If the spectral norm of $A$ is such that $||A||_{\mathrm{spectral}} \le 1$, is it true that $||v A^{\top}||_2 \le ||v||_2$ ?
Thanks.
On
I give it a try with your first question: If $A\in\mathbb{R}^{m\times n}$ then $$\frac{1}{\sqrt{n}}\|A\|_\infty\leq \|A\|_2\leq \sqrt{m}\|A\|_\infty$$ $$\frac{1}{\sqrt{m}}\|A\|_1\leq \|A\|_2\leq \sqrt{n}\|A\|_1$$
Also $$\|AB\|_a\leq \|A\|_a\|B\|_a$$
Note that $\|B_i\|_2<1$ implies that absolute value of the every element of matrix B is less than 1, $|B_{ij}|<1$, then $\|B\|_\infty<n$ (infinity norm of a matrix is the maximum absolute row sum of the matrix). And with the same argument $\|B\|_1<m$.
Then using these properties we have $$\|vA^TB\|_\infty\leq \sqrt{n}\|vA^TB\|_2\leq \sqrt{n} \|vA^T\|_2\|B\|_2\leq \sqrt{nm} \|vA^T\|_2\|B\|_\infty\leq n\sqrt{nm} \|vA^T\|_2$$ or $$\|vA^TB\|_\infty\leq \sqrt{n}\|vA^TB\|_2\leq \sqrt{n} \|vA^T\|_2\|B\|_2\leq n \|vA^T\|_2\|B\|_1\leq nm \|vA^T\|_2$$ (these are conservative bounds you can probably obtain a tighter bound)

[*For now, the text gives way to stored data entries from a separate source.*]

DFT results

## ScHo3O6 (R-3)
G0W0 from r²SCAN results
remark: 4f levels left out
calculated E_g^G₀W₀: 6.71 eV

## mazorite (Ba3P2O8), atoms: as cut
G0W0 from r²SCAN results
calculated E_g^G₀W₀: 8.28 eV

## Pt2KS3 (P-3m1)
G0W0 from r²SCAN results
calculated E_g^G₀W₀: 2.24 eV

## AlBe4Ir (F-43m)
G0W0 from r²SCAN results
calculated E_g^G₀W₀: 1.12 eV

## SbB3O6 (C2)
G0W0 from r²SCAN results
calculated E_g^G₀W₀: 6.56 eV

## AlYSe3 (Cmc21)
G0W0 from r²SCAN results
calculated E_g^G₀W₀: 3.37 eV

## C6Te2F12 (P21/c)
G0W0 from r²SCAN results
calculated E_g^G₀W₀: 4.83 eV

## ZnNa2Br4 (Pnma)
G0W0 from r²SCAN results
calculated E_g^G₀W₀: 6.66 eV

## PbCaTe2 (R-3m), against: Si
G0W0 from r²SCAN results
calculated E_g^G₀W₀: 2.36 eV

## Bi4As2Se3 (P-3m1)
G0W0 from r²SCAN results
calculated E_g^G₀W₀: 0.59 eV

## pyrochlore Ti2Y2O7
G0W0 from r²SCAN results
calculated E_g^G₀W₀: 4.83 eV

## Cd3Li2O4 (R-3m), against: water
G0W0 from r²SCAN results
calculated E_g^G₀W₀: 2.06 eV

## Al2GeSe (I-42d)
G0W0 from r²SCAN results
calculated E_g^G₀W₀: 2.10 eV

## Sm2BaSe4 (Pnma)
G0W0 from r²SCAN results
remark: 4f levels left out
calculated E_g^G₀W₀: 2.69 eV

## ordered Ba0.75Sr0.25ZrO3 (I4/mmm)
G0W0 from r²SCAN results
calculated E_g^G₀W₀: 5.21 eV

## Bi2Te2S (Pnma)
G0W0 from r²SCAN results
calculated E_g^G₀W₀: 1.00 eV
measured: Bi2Te2S (R-3m): band gap = 0.22 eV (polycrystal, from the Seebeck coefficient against temperature)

1) Cauchy-Schwarz says $$|(v A^T B)_i| = |v A^T B_i| \le \|v A^T\|_2 \|B_i\|_2 \le \|v A^T\|_2$$
2) Yes because the spectral norm is the operator norm corresponding to the $2$-norm on vectors, and $\|A\|_{\text{spectral}} = \|A^T\|_{\text{spectral}}$.